As a teenager, I wanted to be a veterinarian. Then I found out I would have to go to university for seven years to become a vet. That amount of time seemed unfathomable for me at age 17. So it is somewhat humorous that I ended up spending nine years at university studying rocks instead!
On one level, I am really happy that I have such a strong Earth Sciences background. But I find, more and more, that I wish I didn’t know the things I know. Especially regarding the future of our planet and the future of our species. Last week I talked about our planet, this piece of rock whirling its way through space.

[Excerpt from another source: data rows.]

| Formula | Symmetry | Functional | Result |
|---|---|---|---|
| monoclinic PaTe3 | P21/m | DFT-HSE06 | sizes of the largest moments within atomic spheres (Pa) 0.71 μB |
| Ce2YN3 | Immm | DFT-HSE06 | sizes of the largest moments within atomic spheres (Ce) 0.85 μB |
| monoclinic VB2F8 | C2/c | DFT-HSE06 | sizes of the largest moments within atomic spheres (V) 2.32 μB |
| monoclinic Mo2ScNa3O6 | C2/m | DFT-HSE06 | sizes of the largest moments within atomic spheres (Mo) 1.68 μB |
| orthorhombic TiMnSr2O5 | Ima2 | DFT-HSE06 | sizes of the largest moments within atomic spheres (Mn) 3.95 μB |
| monoclinic RhMnCa2O6 | P21/m | DFT-HSE06 | sizes of the largest moments within atomic spheres (Mn) 2.70 μB; sizes of the largest moments within atomic spheres (Rh) 0.54 μB; sizes of the largest moments within atomic spheres (O) 0.11 μB |
| monoclinic ZrFeBr7 | Pc | DFT-HSE06 | sizes of the largest moments within atomic spheres (Fe) 3.88 μB; sizes of the largest moments within atomic spheres (Br) 0.20 μB |
| trigonal IrLiNaCl6 | P-31c | DFT-HSE06 | sizes of the largest moments within atomic spheres (Ir) 0.60 μB |
| triclinic C14H8Br2N2O2Re | P-1 | DFT-HSE06 | sizes of the largest moments within atomic spheres (Re) 0.34 μB |
| tetragonal SnNi5S2 | I4/mmm | DFT-HSE06 | sizes of the largest moments within atomic spheres (Ni) 0.77 μB; sizes of the largest moments within atomic spheres (S) 0.11 μB |
| triclinic C12H12Cu3N8 | P-1 | DFT-HSE06 | sizes of the largest moments within atomic spheres (Cu) 0.70 μB |
| monoclinic Ti5Te6Se2 | C2/m | DFT-HSE06 | sizes of the largest moments within atomic spheres (Ti) 0.82 μB |
| monoclinic MnAgCa2Cl8 | P2/m | DFT-HSE06 | sizes of the largest moments within atomic spheres (Mn) 4.46 μB; sizes of the largest moments within atomic spheres (Ag) 0.42 μB; sizes of the largest moments within atomic spheres (Cl) 0.13 μB |
| monoclinic Fe2P2O7 | C2/m | DFT-HSE06 | sizes of the largest moments within atomic spheres (Fe) 3.33 μB |
| monoclinic MnCa2TlCl8 | P2/m | DFT-HSE06 | sizes of the largest moments within atomic spheres (Mn) 4.50 μB; sizes of the largest moments within atomic spheres (Tl) 0.30 μB |
| triclinic CrCu2Cl6 | P-1 | DFT-HSE06 | sizes of the largest moments within atomic spheres (Cr) 2.77 μB; sizes of the largest moments within atomic spheres (Cu) 0.35 μB |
Compound  Symmetry  System  Functional  Remark  Initial-state N 1s BE shift vs. pristine bulk (one atom, 2.0 Å from defect center) [eV]  N 1s binding energy shift from the defect-free crystal in the initial-state approximation, for one atom 2.1 Å from the defect centre (lower value of 2 site types at this distance) [eV]  Initial-state N 1s core-level binding energy shift relative to the pristine crystal for an atom 2.1 Å from the defect center (higher value of 2 inequivalent site types at that distance) [eV]  Initial-state N 1s BE shift vs. pristine bulk (one atom, 2.8 Å from defect center) [eV]  Initial-state N 1s core-level binding-energy shift relative to the perfect crystal, averaged over 2 atoms 2.9 Å from the defect center [eV]  Initial-state N 1s BE shift vs. pristine bulk (one atom, 3.3 Å from defect center) [eV]
β-Si3N4  P63/m  C on Si's site next to a vacancy of N, charge -1, on the N site with 3 Si at 1.73 to 1.74 Å  r2SCAN meta-GGA  such values missed their lab check  -0.27  -0.44  -0.31  -0.32  -0.36  -0.40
crystal; space group; theory; formation energy [eV per atom]
La2ZnRuO6; R-3, #148; r2SCAN; -2.57
Sr8PtBi5; I-4, #82; r2SCAN+rVV10; -1.03
NaPuF4; P4/mmm, #123; r2SCAN; -3.77
Yb2LuBiO6; P2_1/c, #14; r2SCAN; -2.87
SrRh2Cu; R3m, #160; r2SCAN; -0.16
Na3Tl3IrO8; R-3m, #166; r2SCAN; -1.16
Ti3VAl2N2; P3m1, #156; r2SCAN; -1.18
Eu4CmS5; I4/mmm, #139; r2SCAN; -2.38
DFT results

L11 PtCu (R-3m) (+1% uniaxial strain along [0001]) was studied in PET-OMat-S (machine-learned potential), where its strain energy equals 0.926 meV atom⁻¹ and its uniaxial tensile stress (negative in compression) equals 2.228 GPa.
zinc-blende BeS (F-43m) (+1.5% uniaxial strain along [001], other dimensions held) was studied in DFT (PBEsol), where its strain energy equals 1.529 meV atom⁻¹ and its uniaxial tensile stress (negative in compression) equals 2.360 GPa.
Within PET-OMAD-S (machine-learned potential), Au2PbPSb (#38) (+2.4% uniaxial strain along [010]) is found to have a strain energy of 2.612 meV atom⁻¹ and a uniaxial tensile stress (negative in compression) of 1.336 GPa.
Ni2Cu5 (C2/m) (+3.6% biaxial strain in the (001) plane, other dimensions held) was studied in CHGNet 0.3.0 (machine-learned potential), where its strain energy equals 26.98 meV atom⁻¹ and its average in-plane stress (σ_xx + σ_yy)/2 (tensile > 0) equals 9.310 GPa.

It’s been doing that for several billion years now – and it will continue to do that.
But it’s quite possible that, within a few decades or a century, it will be doing that without us… or at least without most of us.
The problem with having this scientific knowledge, this understanding of the magnitude and scale of earth processes (e.g. how long it takes for something as big as a planet to heat up or to reverse that heating; how significant a degree or two of warming is when you consider how much energy that represents when that degree of temperature is an average over the planet – in other words, a huge addition of energy) is that it makes it hard to feel optimistic. Because my outlook on what we are doing, where we are taking ourselves, is too grounded in fact. In reality.

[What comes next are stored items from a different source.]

ordered Sr$_{1.5}$Ca$_{2.5}$NiS$_{6}$ (R32) (-2.4% biaxial strain in the (11-20) plane, other dimensions held) was studied in DFT (PBEsol), where its energy difference ΔE with respect to the unstrained lattice equals 11.05 meV per atom and its mean biaxial stress (tension positive) equals -3.614 GPa.
Within HSE06+D3, BiN$_{9}$ (R$\bar{3}$) is found to have an atomic volume of 14.6 Å^3/atom.
Within DFT (r2SCAN), Al2GeO (I-42d) is found to have a density of electronic states g(E) within roughly 0.2 eV on either side of the Fermi level of 0.057 states/eV per atom.
PtBaO₃ (Cmcm, #63) was studied in GW (G0W0 from r²SCAN), where its calculated band gap equals 2.15 eV.
AuRbF$_{6}$ (R$\bar{3}$) (+1% biaxial strain in the (0001) plane, other dimensions held) was studied in DD-RSH-CAM, where its calculated minimum direct band gap equals 8.648 eV.
Pb$_{2}$ZnFeO$_{6}$ (R3) was studied in PET-OMat-S (machine-learned potential), where its atomic volume equals 13.0 Å^3/atom.
Within LAK, SrAu2 (P6/mmm) (on the lattice of BaAu2) is found to have a calculated band gap of 0.00 eV.
Within DFT (r2SCAN), GaZr$_{4}$SiC$_{2}$ (P$\bar{6}$m2) (+2.4% biaxial strain in the (10-10) plane) is found to have an atomic volume of 17.2 Å^3/atom.
Fe$_{13}$Ge$_{3}$ (Pm$\bar{3}$m) (+1.5% uniaxial strain along [110]) was studied in CHGNet 0.3.0 (machine-learned potential), where its atomic volume equals 11.7 Å^3/atom.
Within DFT (LDA), CePt2Al3 (P6/mmm) is found to have a density of electronic states g(E) within roughly 0.2 eV on either side of the Fermi level of 0.957 states/eV per atom.
Within AM05, InGa3N2As2 (P3m1) is found to have an atomic volume of 18.2 Å^3/atom.
Within DFT (LDA), anti-CdI2-type Ti$_{2}$O is found to have a density of electronic states g(E) within roughly 0.2 eV on either side of the Fermi level of 0.358 states/eV per atom and an avg. Fermi velocity v$_{F}$ of 3.839 10⁵ m/s.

First-principles data

orthorhombic C₂H₆Cl₅TaSe (Cmc2₁, #36); r2SCAN+rVV10; hole conductivity effective mass (directional harmonic mean): 3.988 m₀
tetragonal SrZrN₂ (I4̄2d, #122); LAK; hole conductivity effective mass (directional harmonic mean): 1.242 m₀
MgCd6ZnS8 (P-42m), at 2 GPa; PBEsol; hole conductivity effective mass (directional harmonic mean): 0.361 m₀
chalcopyrite silver aluminium selenide (I4̄2d, #122); r2SCAN; hole conductivity effective mass (directional harmonic mean): 0.472 m₀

Computed values

With ωB97X-D3(BJ), we obtain for gaseous SnCl3(NHMe)⁻ (doublet, anion of: trichloro(methylamido)tin) a stockholder (Hirshfeld) charge on Sn of 0.37 e, a least positive Hirshfeld charge at a single Cl center of -0.39 e, a most positive Hirshfeld charge on a single Cl atom of -0.33 e, a Hirshfeld charge on the methylamido ligand of -0.28 e, a spin population (Hirshfeld) of the tin atom of 0.49 and a lowest Hirshfeld spin population among the chlorine atoms of 0.09.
When cubic BaTaO₃ [Pm3̄m, cubic] is calculated with revTPSS, the atomic volume is 13.8 Å³/atom. When hexagonal MnRuP [P6̄2m, hexagonal] is calculated with DFT-r2SCAN (remark: not the ground state), the stiffness matrix element C13 is 137.4 GPa, the stiffness matrix element C33 is 265.7 GPa, the stiffness matrix element C44 is 100.4 GPa, the maximum site-projected spin moment is 3.842 μ_B, the polycrystalline Poisson's ratio ν (Hill average) is 0.290 and the polycrystalline P-wave velocity is 6.458 km s⁻¹. We ran EAM (force field) on monoclinic Co₃Ag₄Cu [P2/m, monoclinic] and found that its atomic volume is 14.4 Å³/atom. When monoclinic V₂W₅ [C2/m, monoclinic] is calculated with DFT-r2SCAN, the atomic volume is 15.1 Å³/atom. When monoclinic CrSi [P2₁/c, monoclinic] (-1% uniaxial strain parallel to [100]) is calculated with DFT-PBEsol, the D(E) averaged from about 0.2 eV below to about 0.2 eV above EF is 0.672 states/eV per atom, the E_strained − E_unstrained is 1.376 meV/atom and the uniaxial stress (+ tensile, − compressive) is -3.904 GPa. When Sr2MgH6 [P-3m1] is calculated with SevenNet-0 (machine-learned potential), the stiffness matrix element C44 is 26.61 GPa, the polycrystalline Poisson's ratio ν (Hill average) is 0.239, the polycrystalline P-wave velocity is 4.899 km s⁻¹, the transverse elastic wave velocity in the polycrystal is 2.868 km s⁻¹ and the elastic-constant Debye temperature TD is 411.1 K. When tetragonal BaHfP₂ [P4/nmm, tetragonal] is calculated with HSEsol, the D(E) averaged from about 0.2 eV below to about 0.2 eV above EF is 0.058 states/eV per atom. When tetragonal AuGaTe₂ [I4̄2d, tetragonal] is calculated with DFT-PBEsol, the atomic volume is 29.5 Å³/atom.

I think a lot about this idea of optimism. Often, I feel like optimism is an evil thing. We can feel optimistic that someone will find a solution, or that technology will save us, or that the Lord will intervene. But by feeling that optimism, it gets us off the hook: instead of realizing where we are headed, instead of doing something to prevent that bad outcome, we can just look on the bright side, have faith that it will all be OK, and go about our merry business.

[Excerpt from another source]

DFT results

At the HSE06+D3 level, C6H16CoN10O8 (space group P-1) (ε_biax = +1.2% in the (001) plane) shows a largest local magnetic moment (spin contribution) of 2.757 μB. At the PBE+U level, iron orthoniobate (space group P-1) shows a largest local magnetic moment (spin contribution) of 4.290 μB. According to DFT (PBEsol), iron carbide (space group R-3c) (120° spin structure) has a largest local magnetic moment (spin contribution) of 1.591 μB and a total energy with respect to the ferromagnetically initialised state of 96.25 meV per Fe atom. According to rMS-RPBEl, MoZrTi2O8 (space group P422) (under 4.5 GPa pressure) has a largest local magnetic moment (spin contribution) of 1.644 μB. At the DFT (PBE) level, MnFeNiB (space group I-4) shows a largest local magnetic moment (spin contribution) of 1.760 μB. According to WC, MoIn2SbO8 (space group Cmmm) has a largest local magnetic moment (spin contribution) of 0.717 μB. Experiment gives unstrained Mn2V2O7 (alpha, triclinic, P-1) an ordered moment of 5.19 μB (single crystal, for Mn, 4 K, single-crystal neutron diffraction refinement). According to DFT (r2SCAN), beta-manganese pyrovanadate (ε_biax = -1.6% in the (001) plane) has a largest local magnetic moment (spin contribution) of 4.115 μB, an E_strain of 2.465 meV/atom and an average in-plane stress (σ_xx + σ_yy)/2 (tensile > 0) of -2.062 GPa. According to hybrid DFT (HSE06), Mn3Sn2Se2 (space group R-3m) has a largest local magnetic moment (spin contribution) of 3.490 μB.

I remember feeling this way when I worked on an adventure race in Chile. I was in charge of safety for the kayaking sections of the race. To me, that meant that my job was to foresee what could go wrong, in advance of it ever happening, and taking the actions to prevent it from happening. To think of all of the “what-ifs”. What if someone broke their paddle – do we have spare paddles on the compulsory gear list? What if the teams are far apart and a strong wind comes up and tips several kayaks at once – do we have enough support boats to effect all the rescues? My Chilean colleagues accused me of being a pessimist. “Just think positive,” they admonished. “Pray that the wind doesn’t come up.”
But I wasn’t being pessimist. I was just looking ahead, being realistic. These things happen in Patagonia: the wind does come up, and the water is very cold. We are an intelligent species. (So they say). One thing that we humans can do is look ahead and see where things are going, and take action to influence that course.
As I look ahead, though, with all of this bloody Earth Sciences knowledge that I hold, I find it hard to be optimistic. In fact, for the past few years I have felt that this knowledge, which forces me to be a realist, has also turned me into a pessimist.
In fact, until this week, I thought that I held out no hope at all.
But on Monday, Jack Layton, the man who epitomized hope and optimism, died. I am surprised – no, shocked – that for two days I have been in tears over a man, a politician no less!, who I never met, who I never once saw in public.
And I realize that I must still have some hope left in me. I would not be crying if I had already given up.
Jack gave hope to our whole country – even to a realistic pessimistic cynic like me. It is so sad, so very very sad, that we will never know what he would have accomplished in these coming years, these years that he should have had, as Leader of the Opposition.
Jack Layton’s last words to Canadians have been oft-repeated these last two days, but they are worth repeating:
My friends, love is better than anger. Hope is better than fear. Optimism is better than despair. So let us be loving, hopeful and optimistic. And we’ll change the world.